One of the main barriers to the advancement of automatic sign language recognition is the scarcity of language resources specially designed for training artificial intelligence algorithms. This lack also applies to Spanish Sign Language (LSE). With LSE_Lex40_UVIGO we aim to contribute to reduce this gap by generating an LSE corpus with isolated sign (glosses)  and sentences annotated and temporally segmented.The design, recording and tagging is a joint project of the research groups GTM and GRADES from University of Vigo.

For the realization of this project we have the collaboration of the Association of Deaf People of Vigo (ASORVIGO) and the Federation of Associations of Deaf People of Galicia (FAXPG). Most of the signing people are deaf, some of them are interpreters of SL and some are SL students.

The project has been presented at the CNLSE Congress of Spanish Sign Language held between 19 and 20 September 2019. Click here to watch the video of the presentation at the CNLSE Congress 2019.

The corpus is growing as more recordings are obtained from volunteers and will continue to grow as long as research groups continue to have funding for this line of research.

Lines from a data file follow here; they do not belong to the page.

DFT results

NiRh2ScB in P4/mmm was studied in DFT (PBEsol), where its electronic density of states near the Fermi level (within about 0.2 eV) equals 0.062 states/eV per atom, its VRH shear modulus G equals 95.85 GPa, its Young's modulus E in the Hill approximation equals 249.1 GPa, its C11 equals 411.1 GPa, its C12 equals 124.6 GPa and its C13 equals 107.0 GPa. Within r2SCAN meta-GGA, Bi3SbIn4O12 in Pm is found to have a mean separation ⟨d⟩ between bismuth and its 3 closest neighbors of 2.225 angstrom and a mean separation ⟨d⟩ between antimony and its 3 closest neighbors of 2.052 angstrom. Within r2SCAN+D3(BJ)-ATM, ScFrO2 in P6_3/mmc is found to have a calculated minimum vertical band gap of 3.395 eV. Mg2HgZn2Se5 in R3m (+1% uniaxial strain along [11-20]) was studied in r2SCAN meta-GGA, where its elastic strain energy equals 0.435 meV per atom and its uniaxial tensile stress (negative in compression) equals 0.546 GPa. Within r2SCAN+D3(BJ), kesterite-type copper zinc tin selenide (shear strain of +4.5% between the [110] and [001] directions) (remark: doubtful: the gap is so narrow that the bands may be crossed or inverted) is found to have a calculated minimum vertical band gap of 0.086 eV. Measurements on unstrained Cu2ZnSnSe4 (tetragonal, I-4) find a band gap of 1.0 eV. Within WC, ordered In0.5Al0.5N in Pmc2_1 is found to have a calculated minimum vertical band gap of 1.428 eV. When In0.5Al0.5N (alloy, wurtzite, P63mc) is measured, the optical gap is 2.56 eV (film, sputtered on sapphire, degenerate n-type 10^20-10^21 cm-3, Burstein-Moss shifted). Within DFT (PBEsol), La2LiZnSi2 in P-6m2 is found to have a C33 of 82.11 GPa, a C44 of 51.63 GPa, a Drude ħω_p (rms average over x, y and z) of 2.815 eV, an intraband plasma frequency ω_p (E ∥ ab) of 2.888 eV, a bare c-axis plasma frequency ω_p,c of 2.663 eV and an orientation-averaged ρλ product of 23.38 10⁻¹⁶ Ω m². Nb4Cr in I4/m was studied in DFT (PBEsol), where its electronic density of states near the Fermi level (within about 0.2 eV) equals 1.233 states/eV per atom, its VRH shear modulus G equals 23.53 GPa, its Young's modulus E in the Hill approximation equals 67.82 GPa, its C11 equals 238.6 GPa, its C12 equals 178.1 GPa and its C13 equals 156.1 GPa. Within r2SCAN meta-GGA, Ga2Rh3Fe in P4/mmm is found to have a unit-cell parameter a of 3.001 angstrom, a c-axis length of 8.963 angstrom, a crystal density of 10.37 g/cm^3, a nearest-neighbor distance averaged over all atoms of 2.587 angstrom and a mean separation ⟨d⟩ between gallium and its 8 closest neighbors of 2.593 angstrom. tetragonal YLiO2 was studied in r2SCAN+D3(BJ)-ATM, where its formation energy equals -3.19 eV/atom. GaSnSb in P-3m1 was studied in optB86b-vdW, where its electronic density of states near the Fermi level (within about 0.2 eV) equals 0.058 states/eV per atom. La2Mg3Ba in P4/mmm was studied in AM05 (remark: without LO-TO splitting), where its top zone-centre optical mode equals 200 cm^-1. CuGeP2 in I-42d was studied in PET-OMAD-S (machine-learned potential), where its bulk modulus K equals 91 GPa. RhGaF6 in R-3 was studied in PET-MAD-S 1.6+D3(BJ) (machine-learned potential), where its atomic volume equals 11.4 Å^3/atom. ZnCN2 (zinc carbodiimide) in R-3m was studied in DFT (PBEsol), where its VRH shear modulus G equals 32.37 GPa, its Young's modulus E in the Hill approximation equals 89.32 GPa, its C11 equals 157.7 GPa, its C12 equals 70.81 GPa and its C13 equals 86.78 GPa. Ta2BP in P6_3/mmc was studied in HSE06 hybrid DFT, where its formation energy equals -1.00 eV/atom.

Calculated properties

According to DFT-PBE, intermetallic RuIr in No. 187 has a density of states within about 0.2 eV of the Fermi level of 0.850 states/eV per atom and a mean Fermi velocity of 5.680 10⁵ m/s.
At the DFT-PBEsol level, the (010) surface of monoclinic ZrO2 in P21/c (10.4 Å film) shows an electron affinity of 1.5 eV. Experiment gives ZrO2 (phase not stated) an electron affinity of 2.5 eV.
According to PET-MAD-S 1.6+D3(BJ) (machine-learned potential), β-AlGaO3 in No. 12 has a volume of 10 Å³ per atom.
At the vdW-DF level, Sb_Cr in CrF2 (chromium fluoride) in No. 14 (under -1.2% of biaxial strain in the (100) plane, 1 in 12) (remark: doubtful) shows a net spin moment of the cell of 43 μB and a largest spin moment on one atom of 3.761 μB.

First-principles data

A (110)-oriented surface of tetragonal ScTiCo2 [P4/mmm] (6.3 Å thick film) was studied in DFT-LDA, where its work function equals 4.19 eV.

Within HSE06+D3(BJ), a two-dimensional structure of monoclinic Hf3PtS4Te4 [P2/m] (2 layers thick) is found to have a work function of 4.92 eV.

A (010)-oriented surface of orthorhombic titanium aluminide [Pmma] (9.7 Å thick film) was studied in GGA-PBEsol, where its work function equals 4.04 eV.

Within GGA-PBEsol, the (10-10) surface of Zr2NiP2 [P63/mmc] (13.0 Å film) is found to have a work function of 3.75 eV.

Within GGA-PBEsol, the (11-20) surface of WMo3Ru4 [P-6m2] (4.1 Å film) is found to have a work function of 4.18 eV.

A thin (110)-oriented layer of NbPt2 (thickness ≈ 10 Å, Ta substituted for the outermost Nb) was studied in GGA-PBEsol, where its work function equals 4.99 eV.

Within GGA-PBEsol, a (11-20)-oriented surface of trigonal Pd2Ni2AgIn5 [P3m1] (4.4 Å thick film) is found to have a work function of 4.42 eV.

The (100) surface of Ti5In2Sb [I4/mmm] (8.3 Å film) was studied in GGA-PBEsol, where its work function equals 4.14 eV.

Within r²SCAN, a (10-10)-oriented surface of hexagonal LaY2In6 [P6/mmm] (7.4 Å thick film) is found to have a work function of 4.17 eV.

A (010)-oriented surface of monoclinic SrRhBi [P21/m] (9.0 Å thick film) was studied in r²SCAN, where its work function equals 3.91 eV.

Within HSE, a (100)-oriented surface of monoclinic SnSeTe [C2/m] (17.5 Å thick film) is found to have a work function of 5.18 eV.

Within HSE, a thin (100)-oriented layer of CoAu2Zn5 (slab thickness of about 8 Å, indexed in the ordered cell, Au atoms nearest the surface replaced with Pt) is found to have a work function of 4.36 eV.

A thin (101)-oriented layer of LaYAu4 (approximately 10 Å thick) was studied in HSEsol+SOC, where its work function equals 4.39 eV.

Within r2SCAN+SOC, a (110)-oriented surface of cubic TiPtCuAl [F-43m] (4.3 Å thick film) is found to have a work function of 4.52 eV.

Within GGA-PBEsol, a (110)-oriented surface of tetragonal Zr3Au [P4/mmm] (9.0 Å thick film) is found to have a work function of 3.92 eV.

A (100)-oriented surface of monoclinic TaV5C4 [C2/m] (12.3 Å thick film) was studied in HSE, where its work function equals 4.44 eV.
{"formula": "KEr2CuSe4", "sg": "#63", "xc": "r²SCAN", "remark": "4f levels left out", "theoretical bandgap energy [eV]": 1.14}
{"formula": "Cs2MnF5", "sg": "#123", "xc": "r2SCAN+U", "cell volume per atom [Å3/atom]": 21.7}
{"formula": "Mg14ZnMnO16", "sg": "#123", "xc": "PBEsol+DMFT at 600 K", "proportion of states on the magnetic ions at that gap's poorer edge [%]": 0.00}
{"formula": "In4SbAs3", "sg": "P-43m", "xc": "the RPA on the bulk modulus (on r2SCAN's orbitals)", "RPA bulk modulus [GPa]": 55.4}
{"formula": "C12N2Br2F8(011) surface", "sg": "#14", "xc": "r2SCAN+D4", "E_surf [J/m2]": 0.14}
{"formula": "MgTeF6", "sg": "#148", "xc": "r²SCAN", "cell volume per atom [Å3/atom]": 14.3}
{"formula": "BeSiAsP", "sg": "#9", "xc": "r2SCAN+rVV10", "theoretical density [g/cm³]": 3.36, "E_hull (compound itself excluded from the hull) [meV/atom]": 3, "cohesive energy of the solid [eV atom⁻¹]": 4.20}
{"formula": "Ca4MgO5", "sg": "#12", "xc": "r²SCAN", "bulk modulus K [GPa]": 121}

The status of the corpus as of May 2020 is reflected in the article below:

Laura Docío et al.
LSE_UVIGO: A Multi-source Database for Spanish Sign Language Recognition
Proceedings of the 9th Workshop on the Representation and Processing of Sign Languages: Sign Language Resources in the Service of the Language Community, Technological Challenges and Application Perspectives, 2020 | PDF

 

This dataset was partially used to build n automatic sign recognizer of 40 isolated signs for the CVPR workshop: 2021 ChaLearn Looking at People Sign Language Recognition in the Wild. In the paper we trained models with larger datasets from other languages and used their parameters to fine-tune another model for the LSE_Lex40: “Isolated Sign Language Recognition with Multi-Scale Spatial-Temporal Graph Convolutional Networks“.